V. I.   Lenin

TO SOPHIA RAVICH


Written: Written on February 27, 1916
Published: First published in 1929 in Lenin Miscellany XI. Sent from Zurich to Geneva. Printed from the original.
Source: Lenin Collected Works, Progress Publishers, 1971, Moscow, Volume 36, page 371.
Translated: Andrew Rothstein
Transcription\Markup: R. Cymbala
Public Domain: Lenin Internet Archive.   You may freely copy, distribute, display and perform this work, as well as make derivative and commercial works. Please credit “Marxists Internet Archive” as your source.README


Dear Comrade,

It is impossible to lecture at the club about the conference which took place, because this will mean publicity, something the organisers of the conference fear more than anything, and specially asked to avoid in every possible way.[1] Consequently, the subject must be changed. I haven’t a clear idea of who will be present at the internationalist club,[2] and therefore find it difficult to choose a subject. I suggest the following: if it is essential to name the subject beforehand, choose some vague title (“Current Affairs” or “Urgent Problems of the Working-Class Movement”, etc.), so that everything could be brought under it. Meanwhile I shall take advice in Geneva, and will prepare for the morning of the 2nd a small report or opening to a discussion.

Au revoir,
Yours,
Lenin


Notes

[1] A reference to the enlarged conference of the International Socialist Commission held in Berne from February 5 to 9, 1916. Lenin took an active part in the work of the conference: he wrote the “Draft Resolution on the Convocation of the Second Socialist Conference” = and the delegation’s proposals on the terms of representation at the conference (see present edition, Vol. 22, pp. 121–22).
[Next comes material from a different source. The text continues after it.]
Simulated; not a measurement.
{"formula": "Ag6RhF12", "space_group": "R-3", "property": "phonon spectrum", "method": {"name": "harmonic phonons by finite displacements in r²SCAN", "program": "The DFT code for the forces and phonopy 4.13 for the interpolation, with our own scripts for the force constants and sums", "known_error": "In our tests on crystals that r²SCAN makes magnetic metals, the highest optical frequency at Γ, without any longitudinal shift, was typically 4% from the measured one and at worst 19% (12 crystals), but it gave a stable ferromagnet (hcp Co) a large imaginary mode in two programs."}, "notes": ["The force constants are from frozen waves at 4 distinct wavevectors, on a superlattice that is at least 13 Å across. The softest waves were calculated again with more k-points.", "The electrons are smeared by 0.15 eV, which weakens any anomaly that comes from the Fermi surface.", "The sums over the modes are given whether or not the crystal survives to each temperature, and leave out anharmonicity, thermal expansion, the electrons' part and the spins' part.", "The k-points can move a metal's low modes far: in our tests a denser mesh raised one by half in one metal, and made a large imaginary one real in another.", "The spectrum is that of this magnetic state, and weak moments that the real metal lacks could hide an instability.", "An instability that the Fermi surface causes between the calculated wavevectors could be missed, as could a weak one to a uniform strain.", "The Debye temperature is that of a Debye spectrum with the same mean frequency, and can lie far from the usual one, which rests on the sound waves.", "The dispersion's lines are in the reciprocal axes of the conventional cell, and run from Γ up to the wave that doubles the primitive cell. A point with * is interpolated, which is least sure for the lowest branches, and can make a real mode imaginary.", "Wavevectors q are in the reciprocal axes of the conventional cell. After ≡ comes the shortest equivalent one.", "The remaining notes are on the crystal's structure and ground state.", "Without a U, r²SCAN can turn an insulating oxide or halide with moments into a metal.", "r²SCAN can give a metal moments that are too large, or that the real one lacks, and can choose the wrong order."], "caution": "Some of these results are doubtful; see the notes after them.", "values": {"has_imaginary_modes": false, "highest_frequency_cm-1": 533, "optical_frequencies_at_gamma_cm-1": [59, 59, 64, 64, 71, 71, 74, 82, 82, 83, 83, 83, 97, 97, 106, 108, 117, 117, 121, 129, 131, 131, 133, 133, 158, 158, 168, 186, 210, 210, 213, 213, 223, 232, 234, 234, 234, 234, 255, 258, 279, 297, 297, 313, 313, 347, 347, 386, 473, 487, 487, 515, 518, 518], "frequencies_at_zone_boundary_cm-1": {"q = (1/2, 0, 1/2)": [32, 36, 38, 45, 51, 61, 66, 68, 72, 75, 77, 81, 82, 86, 89, 90, 95, 103, 111, 116, 121, 123, 123, 129, 134, 147, 152, 153, 160, 165, 197, 198, 213, 215, 218, 221, 222, 224, 227, 238, 241, 248, 258, 280, 296, 299, 302, 314, 358, 365, 376, 469, 481, 488, 515, 518, 530], "q = (0, 0, 3/2) ≡ (0, 1, 1/2)": [36, 41, 41, 49, 49, 49, 63, 63, 71, 73, 75, 75, 78, 84, 84, 106, 106, 112, 114, 114, 119, 128, 134, 134, 142, 142, 149, 159, 165, 165, 198, 198, 206, 212, 217, 217, 217, 217, 232, 232, 235, 242, 258, 294, 297, 297, 319, 319, 353, 353, 389, 469, 476, 476, 529, 529, 533], "q = (0, 1/2, 1)": [37, 40, 43, 49, 51, 52, 59, 63, 67, 71, 80, 84, 85, 88, 96, 97, 104, 106, 108, 118, 119, 122, 128, 134, 140, 141, 153, 154, 158, 160, 198, 203, 206, 214, 218, 219, 220, 223, 231, 233, 241, 242, 258, 285, 297, 300, 308, 312, 355, 371, 376, 468, 475, 486, 516, 529, 532]}, "dispersion_cm-1": {"(ζ, 0, 0)": {"ζ = 0": [0, 0, 0, 59, 59, 64, 64, 71, 71, 74, 82, 82, 83, 83, 83, 97, 97, 106, 108, 117, 117, 121, 129, 131, 131, 133, 133, 158, 158, 168, 186, 210, 210, 213, 213, 223, 232, 234, 234, 234, 234, 255, 258, 279, 297, 297, 313, 313, 347, 347, 386, 473, 487, 487, 515, 518, 518], "ζ = 3/4*": [37, 38, 40, 45, 52, 56, 63, 66, 71, 73, 78, 80, 82, 87, 92, 98, 104, 108, 112, 114, 118, 128, 130, 133, 140, 142, 149, 153, 158, 161, 199, 201, 208, 215, 216, 218, 221, 222, 228, 234, 241, 243, 258, 287, 297, 298, 311, 316, 355, 358, 384, 469, 477, 481, 524, 525, 531], "ζ = 3/2": [37, 40, 43, 49, 51, 52, 59, 63, 67, 71, 80, 84, 85, 88, 96, 97, 104, 106, 108, 118, 119, 122, 128, 134, 140, 141, 153, 154, 158, 160, 198, 203, 206, 214, 218, 219, 220, 223, 231, 233, 241, 242, 258, 285, 297, 300, 308, 312, 355, 371, 376, 468, 475, 486, 516, 529, 532]}, "(ζ, ζ, 0)": {"ζ = 0": [0, 0, 0, 59, 59, 64, 64, 71, 71, 74, 82, 82, 83, 83, 83, 97, 97, 106, 108, 117, 117, 121, 129, 131, 131, 133, 133, 158, 158, 168, 186, 210, 210, 213, 213, 223, 232, 234, 234, 234, 234, 255, 258, 279, 297, 297, 313, 313, 347, 347, 386, 473, 487, 487, 515, 518, 518], "ζ = 1/3*": [30, 30, 44, 47, 57, 61, 62, 64, 67, 72, 79, 81, 82, 87, 89, 98, 100, 105, 111, 117, 123, 124, 128, 133, 134, 138, 147, 157, 159, 165, 197, 205, 211, 214, 216, 217, 222, 225, 229, 234, 240, 245, 258, 284, 296, 299, 306, 312, 362, 367, 374, 470, 477, 486, 516, 526, 529], "ζ = 1/2": [37, 40, 43, 49, 51, 52, 59, 63, 67, 71, 80, 84, 85, 88, 96, 97, 104, 106, 108, 118, 119, 122, 128, 134, 140, 141, 153, 154, 158, 160, 198, 203, 206, 214, 218, 219, 220, 223, 231, 233, 241, 242, 258, 285, 297, 300, 308, 312, 355, 371, 376, 468, 475, 486, 516, 529, 532]}, "(0, 0, ζ)": {"ζ = 0": [0, 0, 0, 59, 59, 64, 64, 71, 71, 74, 82, 82, 83, 83, 83, 97, 97, 106, 108, 117, 117, 121, 129, 131, 131, 133, 133, 158, 158, 168, 186, 210, 210, 213, 213, 223, 232, 234, 234, 234, 234, 255, 258, 279, 297, 297, 313, 313, 347, 347, 386, 473, 487, 487, 515, 518, 518], "ζ = 3/4*": [30, 30, 47, 51, 51, 56, 65, 67, 67, 75, 75, 76, 90, 91, 91, 95, 106, 106, 113, 115, 115, 122, 127, 127, 140, 140, 148, 158, 158, 161, 193, 207, 207, 214, 216, 216, 226, 226, 230, 230, 236, 250, 258, 287, 296, 296, 316, 316, 351, 351, 388, 470, 481, 481, 524, 524, 525], "ζ = 3/2": [36, 41, 41, 49, 49, 49, 63, 63, 71, 73, 75, 75, 78, 84, 84, 106, 106, 112, 114, 114, 119, 128, 134, 134, 142, 142, 149, 159, 165, 165, 198, 198, 206, 212, 217, 217, 217, 217, 232, 232, 235, 242, 258, 294, 297, 297, 319, 319, 353, 353, 389, 469, 476, 476, 529, 529, 533]}}, "density_of_states": {"bin_width_cm-1": 40, "percent_of_modes": [4, 17, 15, 14, 5, 17, 4, 9, 2, 3, 0, 3, 4, 4]}, "mean_frequency_cm-1": 200, "mean_frequency_by_element_cm-1": {"Ag": 107, "Rh": 262, "F": 241}, "debye_temperature_of_the_mean_frequency_K": 384, "widest_gap_cm-1": 79, "branch_groups": [{"branches": 30, "range_cm-1": [0, 168], "kinetic_energy_percent": {"Ag": 54, "F": 41}}, {"branches": 13, "range_cm-1": [186, 259], "kinetic_energy_percent": {"F": 95}}, {"branches": 5, "range_cm-1": [279, 319], "kinetic_energy_percent": {"F": 78, "Ag": 15}}, {"branches": 3, "range_cm-1": [347, 389], "kinetic_energy_percent": {"F": 83, "Ag": 17}}, {"branches": 3, "range_cm-1": [468, 488], "kinetic_energy_percent": {"F": 100}}, {"branches": 3, "range_cm-1": [515, 533], "kinetic_energy_percent": {"F": 68, "Rh": 32}}], "zero_point_energy_meV_per_atom": 37.2, "vibrational_free_energy_meV_per_atom": {"50 K": 36, "100 K": 32, "200 K": 12, "298 K": -17, "600 K": -150, "1000 K": -384}, "vibrational_entropy_J_per_K_mol_atoms": {"50 K": 4.8, "100 K": 12.5, "200 K": 24.7, "298 K": 33.3, "600 K": 49.8, "1000 K": 62.3}, "isochoric_heat_capacity_J_per_K_mol_atoms": {"50 K": 7.8, "100 K": 14.5, "200 K": 20.4, "298 K": 22.5, "600 K": 24.3, "1000 K": 24.7}, "isochoric_specific_heat_at_298_K_J_per_g_K": 0.438, "mean_on_site_force_constant_N_per_m": {"Ag": 106, "Rh": 647, "F": 85}, "rms_displacement_along_one_axis_at_298_K_Å": {"Ag": 0.13, "Rh": 0.106, "F": 0.162}, "rms_displacement_along_one_axis_at_0_K_Å": {"Ag": 0.045, "Rh": 0.037, "F": 0.074}, "rms_displacement_by_axis_at_298_K_Å": {"Ag": {"c": 0.126, "perpendicular to c": 0.132}, "Rh": {"c": 0.106, "perpendicular to c": 0.106}, "F": {"c": 0.164, "perpendicular to c": 0.161}}}, "structure": {"cell": {"a": 9.972, "c": 9.629}, "sites": [["Ag", "18f", 0.0417, 0.253, 0.6531], ["Rh", "3a", 0, 0, 0], ["F", "18f", 0.0196, 0.2263, 0.3952], ["F", "18f", 0.048, 0.1842, 0.8917]], "relaxed_in": "r²SCAN", "starting_structure": "a calculated one from the Alexandria database"}, "ground_state": {"method": "r²SCAN", "program": "dft", "energy_above_hull_meV_per_atom": 0, "magnetic_order": "ferromagnetic", "kind_of_order_is_decided_in_this_method": false}, "notes_on_the_results": {"notes": ["The zone's boundary is listed only where a wave doubles the cell. The softest mode there has 63% of its kinetic energy on Ag, 24% on F and 13% on Rh, and moves the atoms mostly perpendicular to c.", "It's calculated as a metal, without LO–TO splitting, so if the real crystal has a gap, the top of each band of modes may be too low.", "The forces are those of its calculated ferromagnetic order at 0 K.", "The remaining notes are on the crystal's structure and ground state.", "The magnetic order is undecided, since the lowest states are too close to rank with confidence.", "The Rh ions lie on a symmetry axis and, by a rough count from the net moment, may have their d level partly filled, and no run started from a Jahn–Teller distortion that alternates from ion to ion. So r²SCAN could have missed a gap that needs such a distortion, or an order of the orbitals or charges."]}, "run_times": {"this_property": ["r²SCAN single point, 134 runs (spin-polarised): from 20 s (19 atoms, 160 k-points) to 6.6 min (38 atoms, 216 k-points) on 16 vCPUs, summing to 6.5 h.", "phonopy, phonon spectrum and thermal properties from given force constants (19 atoms): 2 s on 4 vCPUs (AMD EPYC).", "phonopy, phonon density of states from given force constants (19 atoms): 1 s on 4 vCPUs (AMD EPYC).", "phonopy, phonon dispersion from given force constants (19 atoms): 2 s on 4 vCPUs (AMD EPYC).", "Together these used 104 vCPU-hours."]}}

Lenin criticised the false internationalism of the Mensheviks; spoke on the discussion of the draft appeal of the I.S.C., “To All Affiliated Parties and Groups”; tabled amendments to the draft of the appeal and made a statement on behalf of the Bolsheviks and the Territorial Executive of the Social-Democratic Party of the Kingdom of Poland and Lithuania against inviting Kautsky, Haase and Bernstein to the Second International Socialist Conference.

Soon after the conference, Lenin circulated among the Bolshevik groups abroad a brief about the meeting, instructing them to start immediate preparations for the forthcoming Second International Socialist Conference.

[2] The internationalist club was organised at Geneva in December 1915 by Left-wing internationalist émigrés.